In other words, regardless of whether Scotland is independent or not, the working group insists that the transfer of wealth into the hands of the financial oligarchy continue. To this end, monetary policy will be set across the Sterling zone.
The report compares aspects of the Scottish and UK economy and explores how current arrangements with the Bank of England could effectively be replicated and updated. But one innovation stands out. Having outlined the need for financial resources to deal with future crises, the group calls for a “stabilisation fund to manage oil revenues.” This fund would be able to respond to “unexpected falls in revenue or asymmetric shocks,” allowing for oil revenue, long claimed by Scottish nationalists as the basis for social welfare, to be pumped directly back into the financial system, while the bank’s gambling debts would continue to be transferred wholesale onto the public sector.

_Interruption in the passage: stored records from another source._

Predictions of a model fitted to DFT for materials that may not exist (not first-principles results).

Fe7Co2MoIr4 [F-43m] by ML-r2SCAN => estimated band gap 0.00 eV
TiNbSi [Pnma] by ML-r2SCAN => estimated band gap 0.00 eV
monolayer GaTe on AuIn2(111) by ML-r²SCAN+rVV10 with HSE06 band edges (remark: this method failed a lab check) => n-type barrier height 0.59 eV
K3Mg2Cl7 [I4/mmm], (101) surface by ML-r2SCAN => surface energy per unit area 0.24 J m-2
triclinic Zn₂As₂O₇ (zinc pyroarsenate) [#2], calculated at 300 K by ML-r2SCAN => monoisotopic lattice thermal conductivity 2.95 W/mK
monoclinic Nd-Mg-Be-Zn compound NdMg₁₅Be₁₃Zn [#8] by ML-r2SCAN => formation energy from the elements 0.05 eV per atom
orthorhombic Mg₂LaCu₂ZnSi₃ [#63] by ML-LDA => bulk elastic modulus 94 GPa
triclinic SrBi₆O₄(PO₄)₄ [#2], tin dopant on a bismuth site by ML-r²SCAN with HSE06 band edges (remark: further charges may be stable) => trap level Et − Ev (0/-1) 2.36 eV
melt-quenched amorphous Nb–W–O (16.8 at.% Nb, 10.3 at.% W and 72.9 at.% O) by ML-r2SCAN (remark: a learned potential made the glass) => static dielectric constant 16.7
Sc3Ru4Al [Pmmm], neutral Sc vacancy, Sc-rich by ML-r2SCAN => energy of formation 4.16 eV
2L-PbSe by ML-r²SCAN+rVV10 (remark: this method failed a lab check) => work of separation 0.359 J m-2
tetragonal Nb-Cu-Zn compound Nb₃Cu₁₂Zn [#123] by ML-r2SCAN => Drude plasma energy ħΩ_p 3.94 eV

None of this will cause the fake-left tendencies a moment of hesitation in their campaign for a yes vote in the 2014 referendum. They are already wholly integrated into the official independence campaign led by the SNP.
Scottish Socialist Party (SSP) leader Colin Fox sits on the “Yes Scotland” advisory board. As representatives of an aspiring layer of the middle class seeking to assert their own social interests through Scottish independence, the pseudo-lefts are committed to fraudulently promoting independence as a supposed means to alleviate the deepening crisis caused by the British and Scottish governments’ austerity policies.
An example of the SSP’s extraordinary grovelling before the SNP was provided by writer and novelist Alan Bissett. Commenting on a speech last December by SNP Deputy Leader and Deputy First Minister Nicola Sturgeon, Bissett drivelled, “Her speech was, in many ways, persuasive and passionate and there are certainly places where socialists can connect with her vision.”
Sturgeon, according to Bissett, is a “capable and inspiring figure,” the “right person” to lead the independence campaign.” His only concern is that Sturgeon did not name-check the SSP. For this reason, he confessed he felt she had “some way to go” before “we can fully trust her, and her party, to deliver for the Scottish working class.”
A few weeks later, Sturgeon advised the British government’s Foreign Affairs Committee of her views on British imperialism’s notorious and blood-drenched domestic and international spying operations—MI5 and MI6. “I would envisage Scotland having an independent domestic intelligence machinery sitting alongside our police service—but working very closely with the rest of the UK,” she explained.